Giancaspro David1ORCID,Higdon Josh2ORCID

Affiliation:

1. University of Richmond , Richmond , USA

2. University of Florida , Gainesville , FL, USA

Abstract

Abstract Previous research has found that heritage speakers of Spanish sometimes extend canonically third-person singular (3PS) verbal morphology to first-person singular (1PS) subjects, a pattern that has been reported with both children and adults across a variety of different verbal paradigms (e.g., preterite). However, despite clear evidence of 3PS extensions in heritage Spanish, no previous research has systematically investigated the factors that shape this common, yet still poorly understood morphological tendency. To test whether heritage speakers’ likelihood of extending 3PS forms is shaped by paradigmatic frequency, the present study investigated adult heritage speakers’ production and comprehension of person agreement in the present perfect paradigm, which is relatively low frequency in Latin American/US varieties of Spanish, and the preterite paradigm, which is relatively much more frequent. 30 adult heritage speakers of Latin American/US Spanish completed two oral production tasks and one listening comprehension task, all of which targeted their knowledge of 1PS and 3PS morphology in both the present perfect and preterite paradigms.
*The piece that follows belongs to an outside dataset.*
Li3NbSe4 (Pmn21); r2SCAN+rVV10, at 0 K, by one route; spontaneous polarization: 53.1 μC/cm2
β-SrAl2O4 (P63, No. 173); r2SCAN, at 0 K, by one route; spontaneous polarization: 4.3 μC/cm2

Computed values

We ran DFT (PBEsol) on CaLa2ZrO6 [P21/c, #14] and found that its volume is 14.3 Å³ per atom. When W2GeSi3 [Amm2, #38] (+2% uniaxial strain along [100], other dimensions held) is calculated with DFT (PBEsol), the calculated band gap is 0.00 eV. When delta-AuSn is calculated with DFT (PBEsol), the density of states within about 0.2 eV of the Fermi level is 0.318 states/eV per atom and the mean Fermi velocity is 11.39 10⁵ m/s. When SnGe3Se8 [P-4] is calculated with PET-MAD-S 1.6 (machine-learned potential), the shear modulus (Hill average) is 12.19 GPa, the Young's modulus (Hill average) is 30.26 GPa, the elastic constant C11 is 33.16 GPa, the elastic constant C12 is 2.84 GPa, the elastic constant C13 is 20.99 GPa and the elastic constant C33 is 38.30 GPa. We ran DFT (PBE) on Ba3ZrTi2O9 [Cmmm, #65] (-3% uniaxial strain along [100]) and found that its energy relative to the unstrained cell is 10.42 meV/atom and its uniaxial stress, positive in tension is -8.011 GPa. When Sr2ZrTiO6 [I4/m, #87] is calculated with DFT (PBE), the formation energy is -3.23 eV per atom. We ran PET-MAD-S 1.6 (machine-learned potential) on cubic perovskite BiAlO3 [Pm-3m] (at 8 GPa) and found that its volume is 10.2 Å³ per atom. We ran DFT (PBEsol) on Sr2HfTiO6 [Amm2, #38] (+2.4% uniaxial strain along [100]) and found that its electron effective mass is 2.13 electron masses. When Ga7AlAs8 [Cm] is calculated with DFT (PBE), the volume is 23.9 Å³ per atom. When LiRhPtBi [F-43m, #216] is calculated with DFT (PBEsol), the volume is 16.3 Å³ per atom. When omega-phase zirconium is calculated with r2SCAN meta-GGA, the elastic constant C13 is 46.45 GPa, the elastic constant C33 is 210.2 GPa, the elastic constant C44 is 41.51 GPa, the Poisson's ratio (Hill average) is 0.277, the longitudinal speed of sound in a polycrystal is 5.037 km/s and the transverse speed of sound in a polycrystal is 2.797 km/s. When it is measured, the Poisson's ratio is 0.311 (ultrasonic velocities), the longitudinal speed of sound is 4.996 km/s (polycrystal, ultrasonic interferometry at about 7-11 GPa) and the transverse speed of sound is 2.616 km/s (polycrystal, ultrasonic interferometry at about 7-11 GPa). When TaVO5 [Pm, #6] is calculated with PBE+U, the hole mass (harmonic mean over directions) is 2.100 m_e. When Al6AsP2Sb3 [Cm] (+1.6% uniaxial strain along [001], other dimensions held) is calculated with DFT (PBE), the hole mass (harmonic mean over directions) is 0.202 m_e, the energy relative to the unstrained cell is 2.360 meV/atom and the uniaxial stress, positive in tension is 1.807 GPa. We ran r2SCAN meta-GGA on InAlO3 [R32, #155] (+1% biaxial strain in the (0001) plane, other dimensions held) and found that its calculated smallest direct gap is 3.314 eV. We ran PET-OMAD-S (machine-learned potential) on Au3Cd [Pm-3m] (at 3 GPa) and found that its volume is 17.1 Å³ per atom. In experiments on Au3Cd (P4/mmm) at ambient pressure, the volume is 17.46 Å³/atom (diffraction). We ran PBE+U on NaMn4AgO8 [Pc, #7] and found that its volume is 12.9 Å³ per atom. We ran DFT-LDA on PbSi3C3Sn [P3m1, #156] (-1.5% uniaxial strain along [11-20]) and found that its calculated band gap is 0.00 eV. When GeSnSi4N8 [P1, #1] is calculated with vdW-DF-C09 (remark: doubtful), the hole mass (harmonic mean over directions) is 1.293 m_e. When La3NbO7 [Cmcm, #63] (+1.2% uniaxial strain along [100]) is calculated with HSE06@PBE, the calculated band gap is 4.83 eV. As measured, unstrained La3NbO7 (phase not stated) has a band gap of 3.9 eV (powder). We ran rev-vdW-DF2 on tin(II) bromide (SnBr2) [P-3m1, #164] and found that its density is 4.533 g/cm³, its mean distance to the nearest neighbour is 3.013 Å, its lattice constant a is 4.323 Å, its lattice constant c is 6.304 Å and its mean distance from the Sn site to its 4 nearest neighbours is 3.013 Å. When SnBr2 (Pnma) is measured, the density is 4.92 g/cm³. We ran PBE+D3(BJ) on WMo2S6 [Cm, #8] (+1.5% uniaxial strain along [010]) and found that its longest distance from Mo to its first shell of neighbours is 2.411 Å and its mean transverse strain is -0.320 %. When ScInN2 [P4/mmm, #123] is calculated with DFT (PBEsol), the bulk modulus is 194 GPa. We ran MACE-MPA-0 (machine-learned potential) on LuAl2N3 [Immm, #71] and found that its lowest optical phonon at the zone centre (negative if imaginary) is -168.1 cm⁻¹. We ran DFT (PBE) on ZnP2O6 [Cc] (+2% biaxial strain in the (001) plane) and found that its calculated smallest direct gap is 4.840 eV. When K2TaNbO6 [P4/mmm, #123] is calculated with DFT-LDA (remark: doubtful), the lowest optical phonon at the zone centre (negative if imaginary) is -133.7 cm⁻¹. When Ba3SeTe2 [P-6m2] is calculated with PET-OMat-S (machine-learned potential), the lowest optical phonon at the zone centre (negative if imaginary) is 38.74 cm⁻¹. We ran r2SCAN meta-GGA on GaBC [P-6m2, #187] (remark: doubtful) and found that its lattice constant c is 5.046 Å and its mean distance from the Ga site to its 18 nearest neighbours is 2.893 Å. When Pb3Zr2TiO9 [Cm, #8] is calculated with DFT (PBE), the lattice constant a is 10.27 Å, the lattice constant b is 5.826 Å, the lattice constant c is 7.171 Å, the density is 7.714 g/cm³, the mean distance to the nearest neighbour is 2.077 Å and the β of the conventional cell is 90.78 °. We ran rVV10 on a 2D slab of Fe2AsI (-0.5% uniaxial strain in its plane, at right angles to a shortest lattice vector) and found that its calculated band gap is 0.00 eV. We ran r2SCAN meta-GGA on ThOs2Si2 [I4/mmm, #139] (+3% uniaxial strain along [001]) and found that its mean transverse strain is -0.757 %. We ran DFT (PBE) on Ge3Si7 [Cm] (+2.4% uniaxial strain along [100]) and found that its longest distance from Si to its first shell of neighbours is 2.464 Å and its mean transverse strain is -0.428 %. When Ti5C2N3 [I4/mmm, #139] (+3% uniaxial strain along [001]) is calculated with DFT (PBE), the lattice constant a is 3.011 Å, the lattice constant c is 22.07 Å, the density is 5.069 g/cm³, the mean distance to the nearest neighbour is 2.129 Å, the shortest distance from C to its first shell of neighbours is 2.129 Å and the longest distance from C to its first shell of neighbours is 2.212 Å.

Results of the production experiments revealed that heritage speakers were far more likely to extend 3PS morphology to 1PS subjects in the present perfect paradigm than in the preterite paradigm, an asymmetry that we attribute to the lower relative frequency of present perfect verb forms. In the comprehension task, participants performed similarly by extending 1PS readings to canonically 3PS inflections more often in the present perfect than in the preterite. Together, these novel results indicate that heritage speakers are more likely to extend 3PS inflections in the paradigms that they use less, a finding with key implications for our understanding of how language experience shapes the variable morphological systems that heritage speakers develop.